CBC News has posted an interesting article regarding Canadian math and science ability across our country. In short, we are VERY lacking in our science and mathematical ability as a general population. They claim that this is due to the fact many provinces only require mathematics until students are in grade 10. At this point, I was shocked (at least we require grade 11), and a little worried. Do students really understand all of the math they need to be productive citizens by grade 10?!
Then, I looked at the ages considered, 16 – 65. A very diverse group. I would have liked to see results broken down by age categories. For example, do the younger students have stronger skills? I ask this because I believe they would for two reasons, 1) students have more recently completed formal math work, and more importantly, 2) math is now given in real world contexts. Do these contexts affect retention?

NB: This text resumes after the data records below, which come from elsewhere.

DFT results

Q: What does GGA-PBEsol give for diffusion of interstitial K in HfO2 (Pca21) (path: the lowest for long-range travel along one line, charge +1) (remark: a rival form or path lies close; not checked against measurements)?
A: The activation volume for migration (positive when the barrier increases with pressure) is 2.5 Å³, the ∂Em/∂ε_biax in the (001) plane, tensile strain positive is 61 meV/% and the dE_m/dε (uniaxial stress ∥ [100], tensile ε > 0) is 45 meV/%.

Q: What does r2SCAN meta-GGA give for V_Rh-mediated Cu_Rh diffusion in Rh (Fm-3m) (path: the lowest for long-range travel) (remark: a rival form or path lies close; the same calculation in PBEsol missed its lab check)?
A: The activation volume for migration (positive when the barrier increases with pressure) is 2.1 Å³, the lowest slope of migration energy vs. tensile biaxial strain in the (111) plane among hop orientations is -70 meV/%, the dE_m/dε for in-plane biaxial strain, (111) plane (ε > 0 in tension, max. over orientations) is -47 meV/%, the (∂Em/∂ε)_min over orientations, uniaxial stress along [100], tension positive is -106 meV/% and the largest (most positive) strain coefficient of the migration energy among orientations, under uniaxial tension along [100] is 32 meV/%.

Task: estimate the HSE06 hybrid DFT result for V_P-mediated N_P diffusion in zinc-blende InP (F-43m) (path: the lowest for long-range travel, charge +1) (remark: a rival form or path lies close; the same calculation in r2SCAN missed its lab check).
Answer: activation volume for migration (positive when the barrier increases with pressure) 11.2 Å³, lowest slope of migration energy vs. tensile biaxial strain in the (001) plane among hop orientations -65 meV/%, dE_m/dε for in-plane biaxial strain, (001) plane (ε > 0 in tension, max. over orientations) -12 meV/%, (∂Em/∂ε)_min over orientations, uniaxial stress along [110], tension positive -104 meV/% and largest (most positive) strain coefficient of the migration energy among orientations, under uniaxial tension along [110] 47 meV/%

Q: What does GGA-PBEsol give for Li migration by the interstitial mechanism in C (Fd-3m) (path: the lowest for long-range travel, charge +1) (remark: the same calculation in r2SCAN missed its lab check)?
A: The activation volume for migration (positive when the barrier increases with pressure) is 1.3 Å³, the ∂Em/∂ε_biax in the (001) plane, tensile strain positive is -62 meV/%, the (∂Em/∂ε)_min over orientations, uniaxial stress along [110], tension positive is -93 meV/% and the largest (most positive) strain coefficient of the migration energy among orientations, under uniaxial tension along [110] is 31 meV/%.

Q: What does RPBE give for V_Ru-mediated Sn_Ru diffusion in hcp Ru (P63/mmc) (path: the lowest for long-range travel) (remark: a rival form or path lies close; the same calculation in PBEsol missed its lab check)?
A: The activation volume for migration (positive when the barrier increases with pressure) is 3.0 Å³, the ∂Em/∂ε_biax in the (001) plane, tensile strain positive is -64 meV/%, the (∂Em/∂ε)_min over orientations, uniaxial stress along [100], tension positive is -62 meV/% and the largest (most positive) strain coefficient of the migration energy among orientations, under uniaxial tension along [100] is 52 meV/%.

Q: What does r2SCAN meta-GGA give for N migration by the vacancy mechanism in monoclinic ZrO2 (P21/c) (path: the lowest for long-range travel within one plane, on O's site, paired with a vacancy of O, charge +1) (remark: a rival form or path lies close; not checked against measurements)?
A: The activation volume for migration (positive when the barrier increases with pressure) is -3.4 Å³, the ∂Em/∂ε_biax in the (001) plane, tensile strain positive is -42 meV/% and the dE_m/dε (uniaxial stress ∥ [100], tensile ε > 0) is 8 meV/%.

Task: estimate the GGA-PBEsol result for diffusion of interstitial C in HfO4Zr (Pc) (an ordered alloy, path: the lowest for long-range travel along one line, charge -2) (remark: a rival form or path lies close; not checked against measurements).
Answer: activation volume for migration (positive when the barrier increases with pressure) -2.6 Å³, ∂Em/∂ε_biax in the (001) plane, tensile strain positive -36 meV/% and dE_m/dε (uniaxial stress ∥ [100], tensile ε > 0) -24 meV/%

Task: estimate the HSE06 hybrid DFT result for diffusion of interstitial Pt in diamond cubic Si (path: the lowest for long-range travel, charge 0) (remark: an unconfirmed saddle; the same calculation in r2SCAN missed its lab check).
Answer: activation volume for migration (positive when the barrier increases with pressure) -5.0 Å³, lowest slope of migration energy vs. tensile biaxial strain in the (001) plane among hop orientations 33 meV/%, dE_m/dε for in-plane biaxial strain, (001) plane (ε > 0 in tension, max. over orientations) 49 meV/%, (∂Em/∂ε)_min over orientations, uniaxial stress along [110], tension positive 4 meV/% and largest (most positive) strain coefficient of the migration energy among orientations, under uniaxial tension along [110] 42 meV/%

My next questions are around the drop out rates of science and math. Why are these rates so high when science is SO interesting? I have always wondered why my physics class sizes are growing it is only by a few students per year. Physics is how we explain our world! My class is JAM PACKED with labs and investigations and I even avoid difficult math until the very end of concepts. Why aren’t students taking these courses? Is it because they want an easier class? Is it because they don’t like science? I am completely baffled, but definitely understand where this article is coming from.
Scientific literacy is fundamental in our society. New technologies emerge every day and our students need to have a basic understanding of these new technologies. So, let’s start the conversation. How can we improve our science classes to increase the number of students taking them?